Internet amateur actually had big label deal —
Marie Digby has been one of YouTube's greatest stars. She started posting videos of herself performing covers of popular songs. Just her sitting in front of the camera, singing away and playing the guitar. Soon her videos were getting millions of page views, and her popularity allowed her to get a track on iTunes.
This success endeared her to the internet, who saw her as one of their own. She was a real talent who had succeeded on the strength of her ability alone. She wasn't one of those creations of the recording industry's hype machine.
But
an article in the Wall Street Journal reveals that she actually was a creation of the recording industry all along.
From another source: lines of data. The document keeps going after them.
DFT results

Crystal  Symmetry  System  Theory  Result  expt.
Zr3Fe8Al  P3m1  -  r2SCAN  4d-projected electron count per Zr site in the occupied bands 3.2; zirconium 4d band centre (filled states only, Fermi level at zero) -2.28 eV; 3d-projected electron count per Fe site in the occupied bands 6.8; iron 3d band centre (filled states only, Fermi level at zero) -2.37 eV; 3p-projected electron count per Al site in the occupied bands 2.6; aluminum 3p band centre (filled states only, Fermi level at zero) -3.19 eV  -
KSnF₅  C2/c, no. 15  -  r²SCAN shifted to the HSE06 gap  direct absorption edge (α = 1 μm⁻¹) 7.70 eV; theoretical absorption threshold measured from the band-gap energy 0.49 eV; direct absorption edge (α = 10 μm⁻¹) 8.17 eV; coefficient of direct absorption for 589 nm light 0.00 per μm; ideal PCE at 0.5 μm absorber thickness (direct transitions only) 0.0 %  -
K₄(O₂)F₆  P-1, no. 2  -  r2SCAN  m*_DOS (electrons) 16 m₀; Nc at 300 K 1.6e+21 cm^-3; gap to the next-higher conduction band 0.58 eV; hole eff. mass 18 m₀; density of states effective mass of holes 25 m₀; VB effective density of states at 300 K 3.1e+21 cm^-3  -
rhombohedral LaNiO₃  -  -  HSE06  theoretical spin-resolved band gap (one channel) 3.72 eV  -
Hf₃TiC₂Sb₂  P3m1, no. 156  -  r2SCAN  hyperbolic bandwidth 0.00 eV; interband ε2 averaged over 800–2500 nm 30  -
V3WSe8  Cm  -  r²SCAN+rVV10  hydrostatic pressure coefficient of the energy gap -67.2 meV/GPa; theoretical change in band gap per unit volumetric strain 2.29 eV; theoretical aV (lowest direct gap) 0.29 eV; fractional change in magnetic moment per fractional change in volume 0.87; modulus of hydrostatic compression 34.1 GPa  -
La₂Rh₃Al₅  Ibam, no. 72  -  r2SCAN  reflectance (λ = 450 nm) 46 %; reflectance (λ = 550 nm) 46 %; reflectance (λ = 633 nm) 51 %; reflectance (λ = 650 nm) 52 %  -
Cu₂Zn₃  P-3m1, no. 164  -  r2SCAN  reflectance (λ = 450 nm) 51 %; reflectance (λ = 550 nm) 74 %; reflectance (λ = 633 nm) 80 %; reflectance (λ = 650 nm) 81 %  -
LiRhGeO₄  Imma, no. 74  -  r2SCAN  hydrostatic pressure coefficient of the energy gap 8.5 meV/GPa; theoretical change in band gap per unit volumetric strain -1.25 eV; theoretical aV (lowest direct gap) -0.75 eV; modulus of hydrostatic compression 147 GPa  -
DyCu₃Ga₂  P6/mmm, no. 191  -  r2SCAN  Dy 5d partial density of states at the Fermi level per eV per Dy atom 0.91; Cu 3d partial density of states at the Fermi level per eV per Cu atom 0.11; Ga 4s partial density of states at the Fermi level per eV per Ga atom 0.036; Ga 4p partial density of states at the Fermi level per eV per Ga atom 0.37  -
FeNiSi₄  R-3m, no. 166  -  r2SCAN  ΔEf -0.28 eV atom⁻¹  -
Ba₃In₄Bi₂  C2/m, no. 12  -  r²SCAN+rVV10  C11 44.8 GPa; C12 31.9 GPa; C13 7.9 GPa; C22 72.4 GPa; C23 24.9 GPa; C33 64.3 GPa  -
Ca₂Ru₂B₂C  C2/m, no. 12  -  r2SCAN  Bader partial charge averaged over Ca sites 1.42 e; Bader partial charge averaged over Ru sites -0.27 e; Bader partial charge averaged over B sites -0.59 e; Bader partial charge averaged over C sites -1.12 e  -
YHfCo₄  F-43m, no. 216  -  r2SCAN  Bader partial charge averaged over Y sites 1.46 e; Bader partial charge averaged over Hf sites 1.34 e; Bader partial charge averaged over Co sites -0.70 e  -
BiVO₃F  P2₁/c, no. 14  -  r²SCAN+U shifted to the HSE06 gap  RI at 589 nm (along b) 2.05; refractive index n for 589 nm light polarised at 36° to the c axis 2.09; n (λ = 589 nm, E at 54° to a) 2.23  -
Ca₂LuWO₆  C2/m, no. 12  -  r²SCAN+U  mh* along c 3.3 m₀; hole mass along the b-axis 4.0 m₀  -
Ir₄PtIn₅  P4/mmm, no. 123  -  r2SCAN  incompressibility 191 GPa  -
tetragonal SrSnO3  I4/mcm  -  r²SCAN + SOC  magnitude of the valence-band spin splitting 0.00 meV; coefficient α of the SOC-induced valence-band spin splitting 0.00 eV Å; conduction band spin-splitting energy 0.00 meV; spin-splitting parameter α of the conduction band 0.00 eV Å  -
AgGa3  Pm-3m  -  r2SCAN  cell volume per atom 17.7 Å^3/atom  -
AuInS₂  Ibam, no. 72  -  r²SCAN+rVV10  effective electron mass in the a direction 0.40 m₀; conduction-band effective mass along c 0.42 m₀; electron effective mass along b 0.42 m₀  -
Ti2MoGa2  P4/mbm  -  r2SCAN  cell volume per atom 15.7 Å^3/atom  -
C₆H₈Cu₂I₂N₂  P-1, no. 2  -  HSE06  theoretical band gap Eg 2.97 eV  -
PbZrO3  Imma  -  r2SCAN  incompressibility 162 GPa  PbZrO3 (orthorhombic (I), Pbam): bulk modulus = 154 GPa (Birch-Murnaghan fit with K' fixed at 4, high-pressure X-ray diffraction)
Ca₄Ti₃SnSi₄O₂₀  P-1, no. 2  Sn-119 Moessbauer spectrometry  r2SCAN  Sn Mössbauer isomer shift with respect to CaSnO₃ or SnO₂ -0.03 mm/s; electric quadrupole splitting at the tin nucleus 1.17 mm/s; Vzz at the Sn nucleus -14.1 ×10²¹ V/m²; EFG asymmetry parameter η at the Sn site 0.10  -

a press release last week from Walt Disney Co.'s Hollywood Records label declared: "Breakthrough YouTube Phenomenon Marié Digby Signs With Hollywood Records." What the release failed to mention is that Hollywood Records signed Ms. Digby in 2005, 18 months before she became a YouTube phenomenon. Hollywood Records helped devise her Internet strategy, consulted with her on the type of songs she chose to post, and distributed a high-quality studio recording of "Umbrella" to iTunes and radio stations.
The record label devised the strategy of building buzz by posting amateur-style videos of her on YouTube, and her connection with the record label was hidden or downplayed.
Marie Digby, in response to the article, has apparently been claiming that she never hid her connection with Hollywood Records, but from the quotations in the article, it certainly appears as if she constantly presented herself as a "lucky nobody" who just posted some videos online and then got noticed.
Well, at least it was really her singing in the videos. (Thanks, Bob!)